He also announced that trading venues can be considered for the regulator’s sandbox, meaning there is the potential – and the intent – to regulate these as well.

For proponents of institutionalizing decentralized finance, this is welcome. Some exchanges and financial groups have been self-regulating, in the expectation that regulation will come to cryptoland, and that only the most robust businesses – those able to meet the compliance requirements of a traditional financial service – will survive.

This will bring much-needed transparency and accountability to digital-asset exchanges, many of which have inflated their stated volumes by making their own trades. Low-quality exchanges playing this game will have to leave Hong Kong or clean up their act.

Enabling a fund or a distributor to operate under SFC supervision will also lend those players credibility. Given the way the bubble market for bitcoin and other tokens has popped, and the ongoing stream of hacks and chicanery, serious players will want the trust that being regulated can provide.

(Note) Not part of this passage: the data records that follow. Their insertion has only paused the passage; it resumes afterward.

Task: estimate the DFT (r2SCAN) result for Ba$_{2}$OSe (Pmmn).
Answer: net moment 0.00 μB/atom

Q: What does r2SCAN+U give for CoNb$_{2}$O$_{6}$ (cobalt niobate) (C2/c) (remark: the magnetic order is undecided)?
A: The net moment is 0.33 μB/atom.

Task: estimate the r2SCAN+rVV10 result for Cs4MnSeCl4 (P-4m2).
Answer: net moment 0.00 μB/atom

Q: What does DFT (PBE) give for IrBeAl (P-62m)?
A: The net moment is 0.00 μB/atom.

Q: What does DFT (r2SCAN) give for Li4SiO4 (I-42m)?
A: The net moment is 0.00 μB/atom.

Q: What does DFT (PBE) give for Co$_{2}$ZrPb (Fm$\bar{3}$m)?
A: The net moment is 0.50 μB/atom.

Task: estimate the r2SCAN+U+rVV10 result for spinel mercury chromite.
Answer: net moment 0.86 μB/atom

Task: estimate the DFT (r2SCAN) result for HfNiBeB3 (Amm2).
Answer: net moment 0.00 μB/atom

The SFC’s move by itself may not have a major impact on institutional investors’ decision to enter crypto: that has more to do with practical issues such as custody and market demand.

There is a downside to Alder’s approach. Hong Kong’s Securities and Futures Ordinance makes it illegal to offer equity crowdfunding to retail or unaccredited investors. Changing the law – any law – is politically difficult. So the only crowdfunding businesses that operate in Hong Kong are those that only admit wealthy investors.

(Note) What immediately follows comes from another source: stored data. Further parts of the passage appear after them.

clean (2 × 1) Si(001) surface, band of the bend of SiH bonded to three Si (2 modes per cell) at the reacting site after the step NH3(g) → NH2* + H* (at the two atoms of one dimer (bare Si and bare Si)), 2.4 nm² cell
functional: r²SCAN+rVV10
remark: not checked against measurements; this method's intensities are noisy on Si and Ge, and weak ones by twofold or more; the product may have lower forms
infrared intensity per cell for polarization perpendicular to the surface: 0.8 km/mol

NH2/NH-terminated β-Si3N4(0001) (6.0 NH2 nm⁻², 6.0 NH nm⁻²), band of the symmetric N-H stretch of hydrogen-bonded NH2 bonded to two Si (one mode per cell) at the reacting site after the step N-MoF5* + NH3 → N-MoF4(NH2)* + HF (earlier: MoF6 binds at N-H and loses F as HF; one surface proton had also moved), 1.5 nm² cell
functional: r²SCAN+rVV10
remark: not checked against measurements; the product may have lower forms
infrared intensity per cell for polarization perpendicular to the surface: 59 km/mol

α-cristobalite SiO2(101) with 4.9 single silanols per nm², band of the skeletal bend at C bonded to three C and N (mixed with the C-C stretch of CH3 bonded to C; rock of CH3 bonded to C; the highest in wavenumber of 3 such; 5 modes per cell) at the reacting site after the step O-H* + Mo(NtBu)2(NMe2)2 → O-Mo(NtBu)2(NMe2)* + HNMe2, 1.6 nm² cell
functional: r²SCAN+rVV10
remark: not checked against measurements; the product may have lower forms
infrared intensity per cell for polarization perpendicular to the surface: 17 km/mol

amorphous Ta2O5 with a surface OH density of 4.7 nm⁻², band of the bend of OH bonded to Ta (mixed with the Ta-O stretch of OH bonded to Ta; the 3rd highest in wavenumber of 3 such; one mode per cell), 1.3 nm² cell
functional: r²SCAN+rVV10
remark: not checked against measurements; one small patch, and a learned potential made the glass; less sure, as it couples to atoms that were held
infrared intensity per cell for polarization perpendicular to the surface: 24 km/mol

hydroxylated α-Al2O3(0001) surface with 15.3 bridging OH groups per nm², band of the bend of OH bonded to two Al (the 2nd highest in wavenumber of 3 such; 2 modes per cell) at the reacting site before the step O-H* + HfI4 → O-HfI3* + HI, 1.4 nm² cell
functional: GGA-PBEsol
remark: not checked against measurements; less sure, as it couples to atoms that were held
infrared intensity per cell for polarization perpendicular to the surface: 5.1 km/mol

H-covered 4H-SiC(000-1) with bilayer steps, band of the Si-H stretch of SiH bonded to three C (one mode per cell) at the reacting site before the step SiH2(g) + H* → SiH3* (at a surface Si atom at a step's edge; with very narrow terraces), 2.6 nm² cell
functional: GGA-PBEsol
remark: not checked against measurements; rough, from few k-points
in-plane IR intensity per cell (x + y): 250 km/mol

hydroxylated monoclinic HfO2(-111), with 2.3 terminal OH, 2.3 bridging OH and 2.3 H2O per nm², band of the O-H stretch of OH bonded to Hf (3 modes per cell), 1.3 nm² cell
functional: GGA-PBEsol
remark: not checked against measurements
infrared intensity per cell for polarization perpendicular to the surface: 21 km/mol

clean Si0.25Ge0.75(001)-2×1, band of the bend of SiH bonded to two Ge and Si (2 modes per cell) at the reacting site after the step SiH4(g) → SiH3* + H* (at the two atoms of one dimer (bare Si and bare Si)), 2.5 nm² cell
functional: GGA-PBEsol
remark: not checked against measurements; the product may have lower forms; rough, from few k-points
in-plane IR intensity per cell (x + y): 760 km/mol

The same principle is now being applied to securities tokens. Anything deemed a security token falls under the SFO. Therefore funds dealing in securities tokens are subject to SFC regulation and require a Type 1 license, for securities dealing.

Tokens deemed utilities (or anything that’s not a security, such as a currency) remain out of the SFC’s remit. The SFC has no legal mandate or capacity to deal with these. Therefore such activities, while legal, will not be licensed or regulated.

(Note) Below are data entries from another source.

DFT results

Si substituting for Al at the coincidence interface of Al-terminated θ-CuAl2(001) with two sheets of graphene, one solute atom per 1.08 nm², matched at 3:20 surface cells, rotated by 15°, graphene strained by 3.5% and -0.4% by rev-vdW-DF2 (remark: the same calculation in r2SCAN missed its lab check; an idealized interface, with no sites tried inside the graphene) -> change in ideal work of separation per segregant atom, Rice-Wang thermodynamic model, segregant on the CuAl2 fracture surface (negative if embrittling) 0.00 eV
Al at the coincidence interface of Ir(111) with N-terminated TiN(111), one solute atom per 1.02 nm², matched at 16:13 surface cells, rotated by 13.9°, TiN strained by 0.8% and 0.8% by GGA-PBEsol (remark: the same calculation in r2SCAN missed its lab check; an idealized interface, with no sites tried inside the TiN) -> Rice-Wang change in work of separation per solute atom, solute on the Ir fracture surface (negative if embrittling) 0.04 eV
Cl impurity at the Σ9 (114)[1-10] symmetric tilt grain boundary in face-centered cubic Rh, one solute atom per 1.23 nm² by RPBE (remark: only its sign in r2SCAN was checked against measurements; the fracture surfaces are metastable) -> Rice-Wang ΔW_sep per solute, no solute migration to a better surface site after cleavage (< 0 embrittling) -3.12 eV
tungsten at the (20-21)[1-210] symmetric tilt grain boundary in hcp ruthenium, one solute atom per 0.72 nm² by GGA-PBEsol (remark: only its sign in r2SCAN was checked against measurements) -> solute-induced change in the work of separation per solute atom in the Rice-Wang model, lowest-energy site on either fracture surface (negative = embrittling) -0.15 eV
carbon at the coincidence-lattice interface of copper (111) with the (0001) face of β-phase Si3N4, one solute atom per 0.50 nm², matched at 9:1 surface cells, rotated by 0°, Si3N4 strained by -0.3% and -0.3% by GGA-PBEsol (remark: the same calculation in r2SCAN missed its lab check; an idealized interface, with no sites tried inside the Si3N4; the conductor would break within itself first; the fracture surfaces are metastable) -> Rice-Wang change in work of separation per solute atom, solute on the Cu fracture surface (negative if embrittling) 0.39 eV
B at the Σ9 (221)[1-10] symmetric tilt grain boundary in fcc Cu, one solute atom per 0.77 nm² by r²SCAN (remark: only its sign was checked against measurements) -> solute-induced change in the work of separation per solute atom in the Rice-Wang model, lowest-energy site on either fracture surface (negative = embrittling) 0.69 eV, ΔW_sep (solute at its lowest-energy fracture-surface site) 0.14 J/m2
Hf at the Cu/TiN coincidence phase boundary with (111) planes facing each other and N-terminated TiN, one solute atom per 0.66 nm², matched at 4:3 surface cells, rotated by 30°, TiN strained by -2.4% and -2.4% by r²SCAN (remark: this method missed its lab check; an idealized interface, with no sites tried inside the TiN; the two sides sheared, so it depends on the coverage) -> Rice-Wang change in work of separation per solute atom, solute on the Cu fracture surface (negative if embrittling) 2.56 eV, Δ(2γ_int), solute on the Cu fracture surface 0.62 J/m2
C on the Si site at the coincidence interface between B20 CoSi(001) and N-terminated TiN(111), one solute atom per 1.15 nm², matched at 6:15 surface cells, rotated by 0°, TiN strained by 1.5% and -2.4% by RPBE (remark: the same calculation in r2SCAN missed its lab check; an idealized interface, with no sites tried inside the TiN; the host has moments that may be an artifact; the interface was relaxed in a higher electronic state) -> change in ideal work of separation per segregant atom, Rice-Wang thermodynamic model, segregant on the CoSi fracture surface (negative if embrittling) 0.43 eV
C1 (CaF2-type) NiSi2 with As substituted on Si sites at the Σ11 (113)[1-10] symmetric tilt grain boundary, one solute atom per 0.72 nm² by GGA-PBEsol (remark: not checked against measurements) -> solute-induced change in the work of separation per solute atom in the Rice-Wang model, lowest-energy site on either fracture surface (negative = embrittling) -0.88 eV
Mo (bcc) sigma-5 (310)[001] symmetric tilt boundary containing Al, one solute atom per 0.78 nm² by r²SCAN (remark: only its sign was checked against measurements) -> solute-induced change in the work of separation per solute atom in the Rice-Wang model, lowest-energy site on either fracture surface (negative = embrittling) -1.09 eV, ΔW_sep (solute at its lowest-energy fracture-surface site) -0.22 J/m2
Ru substituting for Si at the (110) twin boundary in MnP-type NiSi, one solute atom per 0.68 nm² by r²SCAN (remark: not checked against measurements; a lower, rearranged form isn't counted; the fracture surfaces are metastable) -> solute-induced change in the work of separation per solute atom in the Rice-Wang model, lowest-energy site on either fracture surface (negative = embrittling) -0.81 eV, ΔW_sep (solute at its lowest-energy fracture-surface site) -0.19 J/m2, ΔE_seg,surf vs substitutional site in bulk NiSi, most stable site on either fracture surface, negative if bound -2.01 eV
S occupying Al sites at the coincidence-lattice interface of Al3Sc(111) against N-terminated TiN(111), one solute atom per 0.87 nm², matched at 1:4 surface cells, rotated by 0°, TiN strained by -3.4% and -3.4% by RPBE (remark: the same calculation in r2SCAN missed its lab check; an idealized interface, with no sites tried inside the TiN; the conductor would break within itself first) -> change in ideal work of separation per segregant atom, Rice-Wang thermodynamic model, segregant on the Al3Sc fracture surface (negative if embrittling) -1.26 eV
B at the Ir(111)/α-quartz SiO2(0001) coincidence interface with O-terminated SiO2, one solute atom per 0.83 nm², matched at 13:4 surface cells, rotated by 13.9°, SiO2 strained by -0.4% and -0.4% by r²SCAN (remark: this method missed its lab check; an idealized interface, with no sites tried inside the SiO2; the partner has distorted; a lower, rearranged form isn't counted; the fracture surfaces are metastable; the bare oxygen-rich face may have a lower form) -> Rice-Wang change in work of separation per solute atom, solute on the Ir fracture surface (negative if embrittling) 1.97 eV, Δ(2γ_int), solute on the Ir fracture surface 0.38 J/m2
Cu substituting for Co at the coincidence interface of Si-terminated CoSi2(111) with Ta-terminated WC-type TaN(0001), one solute atom per 0.86 nm², matched at 7:12 surface cells, rotated by 10.9°, TaN strained by -2.2% and -2.2% by GGA-PBEsol (remark: the same calculation in r2SCAN missed its lab check; an idealized interface, with no sites tried inside the TaN; the conductor would break within itself first) -> change in ideal work of separation per segregant atom, Rice-Wang thermodynamic model, segregant on the CoSi2 fracture surface (negative if embrittling) -0.59 eV
interfacial C in the Rh(111)/Ta-TaN(0001) coincidence interface (Ta-terminated TaN, WC structure type), one solute atom per 1.00 nm², matched at 16:13 surface cells, rotated by 13.9°, TaN strained by 1.5% and 1.5% by RPBE (remark: the same calculation in r2SCAN missed its lab check; an idealized interface, with no sites tried inside the TaN; the conductor would break within itself first) -> Rice-Wang change in work of separation per solute atom, solute on the Rh fracture surface (negative if embrittling) 0.02 eV
Bi impurity at the Σ5 (210)[001] symmetric tilt grain boundary in face-centered cubic Al, one solute atom per 0.89 nm² by RPBE (remark: only its sign in r2SCAN was checked against measurements) -> Rice-Wang ΔW_sep per solute, no solute migration to a better surface site after cleavage (< 0 embrittling) -1.06 eV
S_Al substitutional defect at the Al3Sc(111)/Ti(0001) coincidence-lattice interface, one solute atom per 0.87 nm², matched at 1:4 surface cells, rotated by 0°, Ti strained by -1.6% and -1.6% by GGA-PBEsol (remark: the same calculation in r2SCAN missed its lab check; an idealized interface, with no sites tried inside the Ti; the conductor would break within itself first) -> change in ideal work of separation per segregant atom, Rice-Wang thermodynamic model, segregant on the Al3Sc fracture surface (negative if embrittling) -0.34 eV
Cl substituting for Co at the Σ9 (221)[1-10] symmetric tilt grain boundary in fluorite CoSi2, one solute atom per 1.27 nm² by r²SCAN (remark: not checked against measurements) -> solute-induced change in the work of separation per solute atom in the Rice-Wang model, lowest-energy site on either fracture surface (negative = embrittling) -4.33 eV, ΔW_sep (solute at its lowest-energy fracture-surface site) -0.55 J/m2, ΔE_seg,surf vs substitutional site in bulk CoSi2, most stable site on either fracture surface, negative if bound -4.47 eV
Ni at the coincidence interface of Mo(110) with Ti-terminated TiN(111), one solute atom per 0.98 nm², matched at 14:13 surface cells, rotated by 0.8°, TiN strained by 0.2% and -2.7% by GGA-PBEsol (remark: the same calculation in r2SCAN missed its lab check; an idealized interface, with no sites tried inside the TiN) -> change in ideal work of separation per segregant atom, Rice-Wang thermodynamic model, segregant on the TiN fracture surface (negative if embrittling) -0.08 eV
interfacial Mn in the Cu(111)/N-TaN(0001) coincidence interface (N-terminated TaN, WC structure type), one solute atom per 0.66 nm², matched at 4:3 surface cells, rotated by 30°, TaN strained by -0.6% and -0.6% by r²SCAN (remark: this method missed its lab check; an idealized interface, with no sites tried inside the TaN; the fracture surfaces are metastable) -> Rice-Wang change in work of separation per solute atom, solute on the Cu fracture surface (negative if embrittling) 0.78 eV, Δ(2γ_int), solute on the Cu fracture surface 0.19 J/m2
Co-doped Σ11 (113)[1-10] symmetric tilt grain boundary in fcc Ir, one solute atom per 0.86 nm² by r²SCAN (remark: only its sign was checked against measurements; may not be fully relaxed) -> Rice-Wang ΔW_sep per solute, no solute migration to a better surface site after cleavage (< 0 embrittling) -0.16 eV, ΔW_sep (solute at its as-cleaved surface site) -0.03 J/m2
O at the coincidence interface of Ru(0001) with N-terminated WC-type TaN(0001), one solute atom per 1.01 nm², matched at 16:13 surface cells, rotated by 13.9°, TaN strained by 2.2% and 2.2% by RPBE (remark: the same calculation in r2SCAN missed its lab check; an idealized interface, with no sites tried inside the TaN; the fracture surfaces are metastable) -> Rice-Wang change in work of separation per solute atom, solute on the Ru fracture surface (negative if embrittling) -2.06 eV
interstitial B at the (131) twin boundary in C54 TiSi2, one solute atom per 0.73 nm², with a the shortest axis and c the longest by GGA-PBEsol (remark: not checked against measurements) -> Rice-Wang ΔW_sep per solute, no solute migration to a better surface site after cleavage (< 0 embrittling) 0.61 eV
B substituting for Si at the coincidence interface of Si-terminated NiSi2(111) with Ti-terminated TiN(111), one solute atom per 0.88 nm², matched at 7:12 surface cells, rotated by 10.9°, TiN strained by -2.8% and -2.8% by GGA-PBEsol (remark: the same calculation in r2SCAN missed its lab check; an idealized interface, with no sites tried inside the TiN; the conductor would break within itself first) -> change in ideal work of separation per segregant atom, Rice-Wang thermodynamic model, segregant on the NiSi2 fracture surface (negative if embrittling) 0.54 eV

The SFC’s objective is to protect consumers. It notes there have been lots of hacks and scams involving ICOs and crypto exchanges. Therefore it is drawing a line and protecting retail consumers by denying them the opportunity to invest in regulated crypto funds. This effectively leaves moms and pops to the wolves of the unregulated space, but the SFC won’t care because small investors won’t, at least, be getting fleeced in the securities world.

Although the SFC will point to the SFO and say its hands are tied, this approach is putting in place legal precedent and habit that says digital assets are only for rich people.

Maybe that’s no big deal today, while tokens remain fringe. But what about as the industry develops and we have securities-backed tokens, and tokens representing fractionalized units in real assets, such as buildings, or in intangibles such as intellectual property rights?

The potential for tokenization to vastly expand the supply of investible assets is vast. But for now, at least, the SFC is building a system whereby only rich people can avail themselves of this opportunity.

It is a sad irony that such walls are being built the week of the 10thanniversary of Satoshi Nakamoto’s white paper. Democratizing finance and making it fair are foundational motives behind that landmark achievement.

To be fair to the SFC and Alder, this could just be a stepping stone. Authorities can adjust the rules as the industry develops. Establishing licensed funds and distributors, and ultimately regulated exchanges, will help put the industry on a solid footing. It will also guarantee to some extent that the crypto industry remains in Hong Kong, creating jobs and paying taxes.

But it’s also important to maintain a story around financial inclusion and ensuring that everyone can participate in the benefits of innovation. It’s important to vocalize the need to update the SFO. Because if Hong Kong doesn’t do this, and a credible jurisdiction does lay out a path for retail to participate in a regulated environment, then the SFC may have also set the stage for the city’s role in digital assets to stagnate.